[DIRECTIONS] Up to and including the line with "HISS run on", please set down the entries below exactly, starting from the first line.

Stored data entries
r2SCAN meta-GGA run on Tl-2212 (Ba₂CaCu₂Tl₂O₈) finished: volume = 15 Å³/atom; vs experiment: volume 14.52 Å³/atom (diffraction)
HISS run on barium palladium nickel antimonide Ba₂PdNiSb₂ [#187] finished: volume = 29 Å³/atom
r2SCAN meta-GGA run on IrRuNi₄Al₆ intermetallic [#107] finished: volume = 12 Å³/atom
PET-OMAD-S (machine-learned potential) run on Ca₂MgTl₄Al₂ intermetallic [#2], P-1 order with 33% unlike pairs finished: volume = 25 Å³/atom
PBE0 run on Hg₅ZnSTe₅ [#156] finished: volume = 33 Å³/atom
SevenNet-0 (machine-learned potential) run on CaZn2O3 [Immm] finished: volume = 12 Å³/atom
r2SCAN meta-GGA run on barium calcium copper oxide BaCaCu₄O₆ [#11] finished: volume = 14 Å³/atom
GGA-PBEsol run on LaSH [#187], at 6 GPa finished: volume = 17 Å³/atom
r2SCAN meta-GGA run on MgAlInS₂Te₂ [#5] finished: volume = 29 Å³/atom
SG4 run on Ir₄CuAl₃ intermetallic [#47] finished: volume = 13 Å³/atom
GGA-PBEsol run on strontium scandium sulfide SrScS₂ [#74], C2/m order finished: volume = 21 Å³/atom
PET-MAD-S 1.6 (machine-learned potential) run on Ag3AsS4 [Pmn21] finished: volume = 22 Å³/atom; vs experiment: volume 22.33 Å³/atom (diffraction)
GGA-PBEsol run on TaNbW₆ intermetallic [#65] (remark: doubtful: it relaxed to a cell whose proportions differ from the given one's by over 8%) finished: volume = 16 Å³/atom
HSE06 hybrid DFT run on TaMo₆ intermetallic [#166] finished: volume = 16 Å³/atom
vdW-DF-C09 run on Ge₂Ga₂S₅ [#164] finished: volume = 19 Å³/atom
SevenNet-0 (machine-learned potential) run on Ti₃Ni₄Ge₂Si₂ [#71], -2% biaxial strain in the (001) plane finished: volume = 13 Å³/atom
r²SCAN+D3(BJ) run on C5H4N2O2 [P21/m] finished: volume = 10 Å³/atom; vs experiment: volume 10.17 Å³/atom (293 K, diffraction)
PET-MAD-S 1.6 (machine-learned potential) run on Ga2SeSTe [Cc] finished: volume = 27 Å³/atom
GGA-PBEsol run on InGa₃Sb₃As₇ [#160] finished: volume = 27 Å³/atom
DFT-LDA run on GeS₂ [#122], +1% biaxial strain in the (100) plane finished: volume = 22 Å³/atom; vs experiment: unstrained GeS2 (I-42d): volume 22.88 Å³/atom (diffraction)
HSE06 hybrid DFT run on magnesium cadmium sulfide MgCd₆S₇ [#160] finished: volume = 25 Å³/atom
GGA-PBEsol run on CoNi₆Cu₅ intermetallic [#71] finished: volume = 11 Å³/atom
GGA-PBEsol run on CoPtCu₅ intermetallic [#160], -2.4% biaxial strain in the (0001) plane finished: volume = 12 Å³/atom
r²SCAN+rVV10 run on niobium tin platinum telluride NbSnPtTe₆ [#146], +2% biaxial strain in the (0001) plane finished: volume = 30 Å³/atom
BEEF-vdW run on TaAu₂ intermetallic [#71] finished: volume = 18 Å³/atom
GGA-PBEsol run on BaCdBiBr [P4/nmm] finished: volume = 31 Å³/atom
GGA-PBEsol run on In₂AlPAs₂ [#6] finished: volume = 25 Å³/atom
rev-vdW-DF2 run on Mo₂SSe₃ [#8], at 1.5 GPa finished: volume = 20 Å³/atom
optPBE-vdW run on tantalum arsenide TaAs [#109], -1% uniaxial strain along [100] finished: volume = 18 Å³/atom
GGA-PBEsol run on Y4CSn2 [I4/mmm] finished: volume = 25 Å³/atom
r²SCAN+rVV10 run on Cr₂MoCo₅ intermetallic [#65] finished: volume = 11 Å³/atom
GGA-PBEsol run on Lu₂Cu₂SrPbS₆ [#38], +1.5% uniaxial strain along [100] finished: volume = 20 Å³/atom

[ANSWER SPACE]
r2SCAN meta-GGA run on Tl-2212 (Ba₂CaCu₂Tl₂O₈) finished: volume = 15 Å³/atom; vs experiment: volume 14.52 Å³/atom (diffraction)
HISS run on barium palladium nickel antimonide Ba₂PdNiSb₂ [#187] finished: volume = 29 Å³/atom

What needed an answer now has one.